John Dacey, Community Minister, Mt Druitt.

‘Through the Waiters Union I have been able to experience more of the many worlds that exist in my street and suburb…The Waiters network has quiet links to many aspects of my suburb that I hadn’t previously realised were connected ... This (becomes) quite obvious if you fall down the Waiters Union rabbit hole.’

Emily James, Community Worker, Neighbour and Friend.

‘The Waiters model and method, infused by the practices of love and the hope of justice, is an important contribution to the life of many people in West End, mine included. It is also a model that enables many people in other locations to re-imagine community development in all its breadth and depth and multiplicity.’

Peter Westoby, Lecturerof Community Development, University of Qld.

‘Clearly the current surge of interest in the Waiters Union is because (its) ministry was before its time, but now that time has come. The Waiters Union offers one of the very few effective, replicable, genuine, missional models of (the future) church in Australia.’

Geoff Westlake, Co-Founder and Coordinator of Cheers.

“No body is sure when the Waiters Union began”, says the book, “but it seems to have emerged sometime after 1985”. And thus begins a wild stream of unvarnished life that runs through this collection of stories and testimonies concerning one particular faith-based, Jesus-centred, incarnational community work among the poor and marginalised of Brisbane’s West End.

If you are looking for a manual of step by step how-to’s, rules or instructions on what does or does not constitute a missional community – you’re going to be disappointed. “The 12 Signs of the New Monasticism”, this book is not. On the contrary, instead of defining themselves by creeds, pledges, vows or any membership system that marks some people as insiders, and others as outsiders, the Waiters Union deliberately sets out to be a fluid and inclusive network, that is non hierarchal with no formal leadership.

As John Dacy says on the cover, it’s all “raw, authentic, generous...unprocessed, untreated, pure, organic”. The Waiters Union is made up of whoever considers themselves to be a Waiter, and the Waiters Union itself is defined by what it does. A tree, as Jesus said, is known by its fruit. And this book, by gathering testimonies from those whose lives have been touched and transformed by their involvement, demonstrates that this approach of ‘providing a well rather than building a fence’ can indeed work powerful magic.

Yet for all its apparent lack of institutional structure, the Waiters Union has clear and regular rhythms of prayer, worship, study, fellowship, dialogue and service that give it shape and help hold it all together. They also offer an impressive array internship and training options for those who would like to join them and understand more about both how the Waiters Union ticks, and about the dynamics of the various communities it ministers in and to. Indeed, there are seven training options, ranging from one hour, to one day, to two weeks, ranging all the way up to a full year.

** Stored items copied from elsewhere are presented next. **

Within r²SCAN, Li2BiAsO6 (space group No. 5) is found to have an electron effective mass m* of 0.51 m0.
Rb2InScS4 (space group P-3m1) was studied in optB86b-vdW, where its cell volume per atom equals 24.5 Å³ per atom.
Within r²SCAN, intermetallic VCu (space group No. 65) (cell parameters taken from VIr) is found to have a density of states N(E) averaged over approximately EF ± 0.2 eV of 1.283 states/eV per atom, a Fermi velocity averaged over the Fermi surface of 1.896 10⁵ m/s, a Drude ħω_p (rms average over x, y and z) of 3.318 eV and a directionally averaged resistivity–mean free path product of 11.31 10⁻¹⁶ Ω m².
Within r²SCAN, K2LiAs (potassium lithium arsenide) (space group No. 160) is found to have a mass density of 2.258 g cm⁻³, a mean nearest-neighbor separation of 3.075 Å, a lattice parameter along the a axis of 4.893 Å and an average As-site bond length (3 nearest neighbors) of 2.825 Å.
CaBi2S4 (calcium bismuth sulfide) (space group No. 166) was studied in r²SCAN+rVV10, where its cell volume per atom equals 25.4 Å³ per atom.
Within MACE-MPA-0 (machine-learned potential), intermetallic Mg2Y (space group No. 139) is found to have a G_Hill of 17.31 GPa, an E_Hill of 44.58 GPa, an elastic stiffness coefficient c11 of 50.14 GPa, an elastic stiffness coefficient c12 of 20.14 GPa, an elastic stiffness coefficient c13 of 32.49 GPa and an elastic stiffness coefficient c33 of 47.51 GPa.
Ag3SiF7 (space group No. 8) ((100) biaxial strain, ε = +4.5%) was studied in GGA-PBEsol (remark: without LO-TO splitting), where its top zone-centre optical mode equals 702 cm-1.
Within GGA-PBEsol, Zr4AlC2Sb (space group No. 187) is found to have a room-temperature resistivity of 28.2 uOhm cm.
TiV2WN4 (titanium vanadium tungsten nitride) (space group No. 156) (cell parameters taken from TiTa2WN4) was studied in GGA-PBEsol, where its density of states N(E) averaged over approximately EF ± 0.2 eV equals 0.330 states/eV per atom.
Within r²SCAN, CuAgHgSnS4 (space group No. 82) (+2.25% biaxial strain parallel to (001), zero out-of-plane strain) is found to have a calculated band gap of 0.00 eV.
rhombohedral perovskite LaCuO3 (-1.5% biaxial strain parallel to (10-10), zero out-of-plane strain) was studied in GGA-PBEsol, where its softest optical mode frequency at q = 0 (negative if unstable) equals 70.99 cm-1.
Within PET-OMat-S (machine-learned potential), intermetallic LaGd2In3 (space group No. 123) (remark: doubtful: it relaxed to a cell whose proportions differ from the given one's by over 8%) is found to have a G_Hill of 23.51 GPa, an E_Hill of 60.98 GPa, an elastic stiffness coefficient c11 of 70.74 GPa, an elastic stiffness coefficient c12 of 32.93 GPa, an elastic stiffness coefficient c13 of 45.35 GPa and an elastic stiffness coefficient c33 of 61.75 GPa.
La2Al3Si (lanthanum aluminum silicide) (space group No. 25) was studied in r²SCAN, where its Drude ħω_p (rms average over x, y and z) equals 3.169 eV and its directionally averaged resistivity–mean free path product equals 24.66 10⁻¹⁶ Ω m².
Within GGA-PBEsol, Ga2BP3 (space group No. 36) (+1.5% strain along [010], no Poisson relaxation) (remark: without LO-TO splitting) is found to have a top zone-centre optical mode of 686 cm-1.
Zn3Sc2O6 (zinc scandium oxide) (space group No. 160) was studied in GGA-PBEsol (remark: without LO-TO splitting), where its top zone-centre optical mode equals 695 cm-1.
intermetallic Sr2Ag (space group No. 140) was studied in rev-vdW-DF2 (remark: doubtful: it includes the strain energy of another functional's geometry), where its formation energy from the elements equals -0.20 eV atom⁻¹.
Within MS2, TiNbSiC (space group No. 187) is found to have a density of states N(E) averaged over approximately EF ± 0.2 eV of 0.517 states/eV per atom.
CuSeO3 (space group P-1) (at 8 GPa) was studied in HSE06+D3(BJ) (remark: not the ground state), where its cell volume per atom equals 11.0 Å³ per atom. As measured, CuSeO3 (P21/c) at ambient pressure has a volume of 13.36 Å³/atom (diffraction).
CdPb2Zn2Se5 (space group R3m) (on the lattice of CdHg2Zn2Se5) was studied in r²SCAN+SOC, where its calculated band gap equals 0.95 eV.
Within optB88-vdW, zirconium monosulfide (space group No. 129) is found to have a density of states N(E) averaged over approximately EF ± 0.2 eV of 0.714 states/eV per atom.
Within GGA-PBEsol, K2MgH4 (space group I4/mmm) is found to have a softest optical mode frequency at q = 0 (negative if unstable) of 112.0 cm-1, a mean clamped-ion dielectric constant of 3.301, a long-wavelength refractive index n∞ averaged over polarisation directions of 1.817 and a birefringence Δn (ne − no) of -0.032.
Zr3SeTe5 (space group No. 156) ((0001) biaxial strain, ε = +1.6%) was studied in mBEEF, where its density of states N(E) averaged over approximately EF ± 0.2 eV equals 0.163 states/eV per atom.
Within PET-OMat-S (machine-learned potential), NaGaAs (space group C2/m) is found to have a softest optical mode frequency at q = 0 (negative if unstable) of 79.14 cm-1.
ordered Na0.5Li1.5BF5 (space group No. 12) ((001) biaxial strain, ε = +1%) was studied in BEEF-vdW, where its calculated direct band gap equals 7.267 eV.
ordered Hf0.5Ti0.5SeTe (space group No. 10) was studied in HSE06+D3(BJ), where its bulk modulus K equals 38 GPa.
Within HSE, HfTiVN3 (hafnium titanium vanadium nitride) (space group No. 44) (remark: doubtful: a missing or small moment may come from starting with too little spin, or none) is found to have a density of states N(E) averaged over approximately EF ± 0.2 eV of 0.396 states/eV per atom.
intermetallic Y2PtCu (space group No. 123) was studied in HSE, where its softest optical mode frequency at q = 0 (negative if unstable) equals 38.15 cm-1.
Within GGA-PBEsol, HfGe4SiN8 (space group No. 160) is found to have an elastic stiffness coefficient c13 of 111.2 GPa, an elastic stiffness coefficient c33 of 407.4 GPa, an elastic stiffness coefficient c44 of 133.2 GPa, a Poisson's ratio (Voigt–Reuss–Hill average) of 0.238, a vL (polycrystal) of 7.655 km s⁻¹ and a polycrystalline transverse sound velocity of 4.487 km s⁻¹.
intermetallic VW7 (space group No. 123) was studied in r²SCAN, where its density of states N(E) averaged over approximately EF ± 0.2 eV equals 0.358 states/eV per atom.
Mg2Ge2As3P (space group C2) was studied in r²SCAN, where its electron effective mass m* equals 0.13 m0.
LaAlSeS (space group No. 6) was studied in LDA (VWN), where its electron effective mass m* equals 0.60 m0.
SiCO2Cl (space group No. 12) was studied in LMBJ, where its calculated band gap equals 2.37 eV.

There is no question either of the impact the Waiters have had in their community, as they have reached out with love to refugees, migrants, Indigenous Australians, the disabled and marginalised, the elderly, the imprisoned – and the folks who live next door.

One of the most impressive features of this collection was it’s willingness to be self-critical, and to allow voices of dissent to be heard and recorded. In Learnings, the authors acknowledge failure, and that there have been those who have left the community hurt and disillusioned. Some of the contributors even question the Waiters Union’s (lack of) structure and its apparent lack of leadership – wondering aloud if it’s more a case of it being ‘undeclared’ rather than non-existent. I loved this raw honesty and questioning, the sort of thing that would have been edited out of most self-promotional books of this genre. One of the definitions of a ‘prophetic community’ (including Old Testament Judaism) is its ability to be reflective and self-critical – even savagely so.

In more ways than one then, I would have no hesitation in referring to the Waiters Union as a prophetic, missional community, and a model from which we can learn a lot.